Bimbola Akinbola's "Transatlantic Disbelonging: Unruliness, Pleasure, and Play in Nigerian Diasporic Women's Art" examines what the author calls "disbelonging"—a creative refusal of imposed belonging that becomes an ethic of unruliness, pleasure, and play. The book highlights work by Wura-Natasha Ogunji, Njideka Akunyili Crosby, Zina Saro-Wiwa, ruby onyinyechi amanze, and Nnedi Okorafor, asserting that these artists are central to the global contemporary art world, where Black women's experimental aesthetic practices are formative rather than marginal.
"My Studio Is a Dungeon Is the Studio: Writings and Interviews, 1983-2024" by Nayland Blake, edited by Jarrett Earnest, spans 40 years of insights from one of the original figures in queer and transgressive art. Blake's career has been crucial in bringing topics once marginalized—including queerness, BDSM, pornography, cosplay, and the nuances of gender and race—to the center of art conversations. This collection offers valuable insight into the artist's processes and opens doors to subjects many people remain hesitant to discuss.
Kareem Khubchandani's "Lessons in Drag: A Queer Manual for Academics, Artists, and Aunties" arrives as a timely follow-up to his previous work "Decolonize Drag." The book consists of a dialogue between Khubchandani and his drag persona LaWhore Vagistan, considering the interplay between scholarship, fashion, and music. By defying conventions that often keep academic texts dry and jargon-filled, the authors model a way to integrate research and performance, offering insights into criticism, creativity, and drag as tools for personal and communal expression.
"Painting Writing Texting" documents the friendship between painter Chantal Joffe and writer Olivia Laing since 2016, when Laing first sat for a portrait by Joffe. The book features 10 essays by Laing, known for her lyrical and empathetic cultural criticism, alongside paintings by Joffe, whose rough, expressive brushwork produces haunting and oddly seductive portraits. Their collaboration explores how creative life becomes a totality shaped by friendships and community.
The exhibition catalog "Grandma Moses: A Good Day's Work," edited by Leslie Umberger and Randall R. Griffey, offers a fresh perspective on Anna Mary Robertson Moses, the self-taught artist who became a pioneer of American folk art despite early institutional dismissal. The book begins at the beginning of her story, examining how she saw her artistic practice as part of her daily life—literally, a good day's work—providing crucial opportunities to reconsider both her life and art.

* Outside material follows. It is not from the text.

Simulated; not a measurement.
{"formula": "Ca2AuSb", "space_group": "Fm-3m", "property": "point defect", "of": {"defect": "Te on Sb's site"}, "method": {"name": "r²SCAN+rVV10 supercell at one k-point, searched from several starting structures in PBEsol, corrected for its size, and set against HSE06's band edges", "program": "VASP 6.6.1, with our DFT code for the band edges and the permittivity, and pydefect 0.10.1 for the correction"}, "notes": ["Only the nearest neighbours are listed, so longer bonds may be left out.", "The remaining notes are on the crystal's structure and ground state.", "The ground state's two gaps alone don't show whether spin–orbit coupling has inverted the bands.", "Without spin–orbit coupling, a narrow gap in r²SCAN+rVV10 of a compound of Sb, Te, Hg or Tl can be too wide as well as too narrow.", "With spin–orbit coupling a gap in r²SCAN+rVV10 is usually too narrow, unless the bands are inverted, so it needn't be nearer the real one than the gap without."], "caution": "Some of these results are doubtful; see the notes after them.", "structure": {"cell": {"a": 7.446}, "sites": [["Ca", "8c", 0.25, 0.25, 0.25], ["Au", "4a", 0, 0, 0], ["Sb", "4b", 0.5, 0.5, 0.5]], "relaxed_in": "r²SCAN+rVV10", "starting_structure": "a calculated one from the Open Quantum Materials Database"}, "values": {"host_band_gap_eV": 0.36, "stable_charges": [1, 0], "transition_levels": [{"charges": "+1/0", "above_valence_band_eV": 0.36, "below_conduction_band_eV": 0.0, "kind": "shallow donor"}], "formation_energy_with_fermi_level_at_valence_band_top_eV": {"+1": 0.91, "0": 1.27}, "formation_energy_with_fermi_level_in_mid_gap_eV": 1.09, "growth_for_these_energies": {"favours_the_defect": "most", "chemical_potentials_from_elements_at_0_K_eV": {"Te": -2.52, "Sb": -1.13}, "in_equilibrium_with": ["the phases into which the crystal would decompose, in its place", "solid CaAu₂ from the Materials Project", "solid Ca₅AuSb₃ from our own calculations", "solid Ca₃Au₅ from Alexandria", "solid CaTe from the Materials Project"]}}, "ground_state": {"method": "r²SCAN+rVV10", "program": "our DFT code", "energy_above_hull_meV_per_atom": 43, "magnetic_order": "none"}, "notes_on_the_results": {"notes": ["Charges from +1 to −1 were calculated, in a supercell of 48 atoms whose images lie 10.5 Å apart. There, at one mean-value k-point, away from Γ, VASP relaxed ten defect structures with PBEsol, and then, with r²SCAN+rVV10, the best at each charge that the defect held. A relaxation stops, often at its first step in the second functional, once it is predicted to gain under 4 meV more in the first or 8 meV in the second, and that gain is counted. One that runs out of steps may have up to 50 meV left. The size correction (after Kumagai and Oba) uses a static permittivity of 47. Across a direct gap of only 0.50 eV that permittivity may be too large, and so the correction too small.", "Aligned by the mean electrostatic potential, HSE06's valence-band top lies 0.06 eV above r²SCAN+rVV10's, and its conduction-band bottom 0.04 eV below r²SCAN+rVV10's, whose gap is 0.46 eV with the supercell's settings. These values leave out spin–orbit coupling, which narrows the ground state's gap by 0.38 eV. Unless it is said below, a deep level stays put while those edges move, so its depth changes by that edge's shift.", "The level (+1/0) is shallow: no deeper state of its electron was found by a search that began in PBEsol, and a hydrogen-like model with a calculated band mass of 0.38 free-electron masses binds it by under 0.01 eV.", "At a charge of +1, it has 8 Ca at 3.25 Å and 6 Au at 3.76 to 3.79 Å, where Sb had 8 Ca at 3.22 Å and 6 Au at 3.72 Å.", "These energies put the crystal 43 meV per atom above its competing phases of other formulas, so it is taken as level with them, which narrows the chemical potentials' range or fixes them.", "At a charge of −1 the extra electrons spread widely from each of the search's usual starting structures that settled in PBEsol, whose conduction band lies too low. So four distorted starting structures were relaxed again at a k-point where that band lies 0.19 eV higher. None gave a settled structure with those electrons localised in the gap. A DX centre isn't ruled out.", "With the Fermi level at the valence-band top, the formation energy is 1.87 eV at a charge of −1. By these runs that charge is never stable, and in a larger cell the defect may not keep it.", "The remaining notes are on the crystal's structure and ground state.", "Another structure of this formula, one from our own calculations in space group P2_1/m, lies 42 meV per atom below the crystal."], "on_the_method": {"known_error": "Twenty donors' levels were 0.15 eV from measured ones on average, but the seven deeper than 0.1 eV were 0.4 off and the worst 1.4; formation energies were 0.5 eV off for Schottky and Frenkel pairs, nearly all in halides, and a like calculation of neutral oxygen vacancies was 0.8 eV off."}}, "run_times": {"this_property": ["Our DFT code, r²SCAN single point, 2 runs (4 atoms): 5 s (5×5×5 k-mesh) and 6 s (7×7×7 k-mesh) on 4 vCPUs (AMD EPYC).", "Our DFT code, r²SCAN single point with band energies, 4 runs (4 atoms, 6×6×6 k-mesh): from 6 s (bands at 18 k-points) to 7 s (bands at 21 k-points) on 4 vCPUs (AMD EPYC), summing to 26 s.", "Our DFT code, HSE06 single point with band energies (4 atoms, 5×5×5 k-mesh, bands at 3 k-points): 13 s on 16 vCPUs (AMD EPYC).", "Our DFT code, r²SCAN single point with band energies (4 atoms, 6×6×6 k-mesh, bands at 4 k-points): 6 s on 4 vCPUs (Intel Xeon).", "Our DFT code, r²SCAN DFPT Γ-point phonons, permittivity and Born charges with their ground state (4 atoms, 7×7×7 k-mesh, 11×11×11 k-mesh for the density and further k-points of its own for the field's response): 2.2 min on 4 vCPUs (Intel Xeon).", "pydefect, finite-size charge corrections, 10 runs: 2 to 3 s each on 4 vCPUs, summing to 24 s.", "Its runs, timed or not, include those on the perfect crystal, and any on an element, but not those behind its hull of competing phases."]}}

Finally, "Wifredo Lam: When I Don't Sleep, I Dream," edited by Beverly Adams and Christophe Cherix, celebrates an artist who met Picasso and decided he had the wrong approach. While European artists discovered primitivism, Lam engaged with African and Afro-Cuban aesthetic traditions with cultural specificity, challenging and inverting stereotypes. The catalog features more than 150 works, including paintings, drawings, books, and ceramics, plus a conservation analysis of his iconic work "The Jungle" (1942-43), accompanying his largest retrospective in New York City.
Other notable upcoming releases include "Native Visual Sovereignty: A Reader on Art and Performance" from Dancing Foxes Press and Brandon Taylor's novel "Minor Black Figures" from Riverhead Books. These diverse publications reflect the expanding scope of contemporary art discourse, offering readers opportunities to explore new perspectives and deepen their understanding of artistic practice across cultures, mediums, and generations.